NativeDSD Blog
At a time when Streaming music has become the norm, some courageous labels continue to serving the small market of discerning music lovers with the best attainable quality in high resolution. Yarlung Records is such a label.
For serious listening, only the best will do. Downloading has the enormous advantage of not having to wait for the postman to deliver (or not, as sometimes happens) a new and much anticipated album. Thanks to a dedicated site like Native DSD, instant service has become a real alternative.
So, here we are. I have downloaded Yarlung’s latest contribution to the niche market: Women and War and Peace, an intriguing title. Especially now that a part of Europe is once more under siege. According to the executive producers, Evan Flaschen and & Patrick Trostle, this release is about “performing works by women composers displaced or destroyed by 200 years of European wars”. All of it was new to me: The label, the pianist, and the music. That does not happen so often. It made me all the more curious.
Unlike some commercial giants, Yarlung has a philosophy that appeals very much to me. Not recording a handful of well-known artists or reissuing remastered stuff of the past, but bringing “fresh musicians to the Jazz and Classical Music worlds” and in doing so with “sound as close to living performance as possible”.
Katelyn Bouska is a “lightning-smart academic at Curtis Institute”, says Patrick. This Czech-American researcher “spends many months a year performing and lecturing in Prague”, so we learn from the liner notes. Her specialty: Central and Eastern European composers.
Katelyn Bouska may be a lightning-smart academic, she’s an excellent pianist as well. Probably not a household name for everyone, but still an artist with a charismatic influence, able to “engaging audiences in the musical dialogue”. It would seem to me, however, that it is not solely the artistry that counts. Although the recording dates from before the Russian attack on Ukraine, under the current circumstances it is a painful reminder of the brutal consequences of unprovoked aggression.
The various and varying pieces of Katelyn’s recital are obviously not all of the same standard. But here, too, it is in my view more about the importance of exploring a valuable musical document than getting a whole range of re-discovered masterpieces. Some are good, others are better. Nonetheless, all of them are evenly well played by Paní Bouska.

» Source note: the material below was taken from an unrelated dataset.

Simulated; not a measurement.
{"formula": "ZrS2", "space_group": "P-3m1", "property": "point defect", "of": {"defect": "F on S's site"}, "method": {"name": "HSE06 supercell at one k-point, with the atoms held where r²SCAN+rVV10 left them after a search in PBEsol, and corrected for its size", "program": "VASP 6.6.1, with our DFT code for the band gap and the permittivities, and pydefect 0.10.1 for the correction"}, "notes": ["Charges from +1 to −1 were calculated, in a supercell of 54 atoms whose images lie 11.0 Å apart. There, at one mean-value k-point, away from Γ, VASP relaxed nine defect structures with PBEsol, and then, with r²SCAN+rVV10, the best at each charge that the defect held. A relaxation stops, often at its first step in the second functional, once it is predicted to gain under 4 meV more in the first or 8 meV in the second, and that gain is counted. One that runs out of steps may have up to 50 meV left. The size correction (after Kumagai and Oba) uses a static permittivity of 6 to 43 by axis.", "Only the nearest neighbours are listed, so longer bonds may be left out.", "A shallow level's depth isn't the hybrid's own, since the model takes its mass and permittivity from the study in r²SCAN.", "The remaining notes are on the crystal's structure and ground state.", "A crystal with this formula and space group has been made, but this one began from another, predicted structure, and needn't have the same arrangement of atoms.", "The gap in r²SCAN+rVV10 is typically 20 to 30% too narrow, by our tests."], "caution": "Some of these results are doubtful; see the notes after them.", "values": {"host_band_gap_eV": 1.68, "stable_charges": [1, 0], "further_charges_may_be_stable": true, "transition_levels": [{"charges": "+1/0", "above_valence_band_eV": 1.66, "below_conduction_band_eV": 0.02, "kind": "shallow donor"}]}, "structure": {"cell": {"a": 3.674, "c": 5.862}, "sites": [["Zr", "1a", 0, 0, 0], ["S", "2d", "1/3", "2/3", 0.2461]], "relaxed_in": "r²SCAN+rVV10", "starting_structure": "a guess, made by putting other elements into another crystal's structure, and relaxing or resizing it with learned potentials"}, "ground_state": {"method": "r²SCAN+rVV10", "program": "our DFT code", "energy_above_hull_meV_per_atom": 0, "magnetic_order": "none"}, "notes_on_the_results": {"notes": ["VASP then ran HSE06 on two of the defect's structures and on the perfect cell, with the atoms held. Those are the states that were stable in r²SCAN or might become so, and the hybrid hasn't tested any other charge. The valence-band top is the perfect cell's highest level, moved by r²SCAN's step from its k-point to the true top, and the gap of 1.7 eV is HSE06's by our DFT code.", "As the Fermi level rises through the gap, the defect's charge goes from +1 to 0. (+1/0) is shallow: no deeper state of its electron was found, and a hydrogen-like model with a calculated band mass of 0.69 free-electron masses binds it by roughly 0.019 eV. No negative state was found to be stable in the gap.", "Counting from the valence-band top, the study from r²SCAN+rVV10's energies, in the same gap, has (+1/0) shallow, about 0.019 eV from the conduction-band bottom by a hydrogen-like model.", "At a charge of +1, it has 3 Zr at 2.33 to 2.37 Å, where S had 3 Zr at 2.57 Å, and lies 0.7 Å off the site.", "In HSE06 some of the charge is in a band at a charge of 0, so that state is left out.", "At a charge of −1 the extra electrons spread widely from each of the search's usual starting structures that settled in PBEsol, whose conduction band lies too low. So three distorted starting structures were relaxed again at a k-point where that band lies 0.22 eV higher. None gave a settled structure with those electrons localised in the gap. A DX centre isn't ruled out.", "These further numbers aren't settled. A state at a charge of 0 isn't counted, since some of the charge is in a band. If it is counted, then by HSE06's own states, at +1 and 0, (+1/0) lies 0.05 eV below the conduction-band bottom. The energy of so spread an electron depends on the cell. At its one k-point, the perfect crystal's lowest empty level lies 0.25 eV above the conduction-band bottom, and the electron gains up to 0.11 eV by exchange with itself.", "The remaining notes are on the crystal's structure and ground state.", "The crystal's relaxation began in space group P-3m1 with 9 atoms in the primitive cell, and ended within 0.03 Å of a smaller cell in that group."], "on_the_method": {"known_error": "Twenty donors' levels were 0.13 eV from measured ones on average, but the eight deeper than 0.1 eV were 0.3 off and the worst 1.2."}}, "run_times": {"this_property": ["Our DFT code, r²SCAN single point, 2 runs (3 atoms): 3 s (144 k-points) and 4 s (700 k-points) on 4 vCPUs (AMD EPYC).", "Our DFT code, r²SCAN single point with band energies, 2 runs (3 atoms, 144 k-points): 4 s (bands at 41 k-points) and 6 s (bands at 127 k-points) on 4 vCPUs (AMD EPYC).", "Our DFT code, HSE06 single point with band energies (3 atoms, 288 k-points, bands at 3 k-points): 15 s on 16 vCPUs (Intel Xeon).", "Our DFT code, r²SCAN single point with band energies (3 atoms, 288 k-points, bands at 4 k-points): 4 s on 4 vCPUs (Intel Xeon).", "Our DFT code, r²SCAN DFPT Γ-point phonons, permittivity and Born charges with their ground state (3 atoms, 288 k-points, further k-points of its own for the field's response): 17 s on 4 vCPUs (Intel Xeon).", "pydefect, finite-size charge corrections, 12 runs: 2 to 3 s each on 4 vCPUs, summing to 26 s.", "Its runs, timed or not, include those on the perfect crystal, and the semilocal search for the defect's structures."]}}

Track one was a surprise. Chopin? Yes, but. After a somewhat brooding start, the Polish composer enters somewhere in the middle of Caroline Shaw’s ‘Gustave Le Gray’, paying tribute to Chopin’s wistful A minor Mazurka developing into a personalized version. There is more Mazurey on track 2, but this time it is Kate’s own arrangement of some of Szymanowska’s elegant Mazurkas.
Rather than delving into each of the compositions I recommend reading the producer’s liner notes. In doing so, one gets in-depth information about the rest of the works and all the other female composers, thus broadening our scope and knowledge of Central and Eastern European composing, which after all is Bouska’s field of research at the Curtis Institute of Music in Philadelphia.
Putting things together, Katelyn and Yarlung provide us with a valuable album that needs to be further explored. The producers should be commended for their continuing effort to produce the best in terms of culture and sound. As well as for giving artists such as Katelyn Bouska a real chance to shine.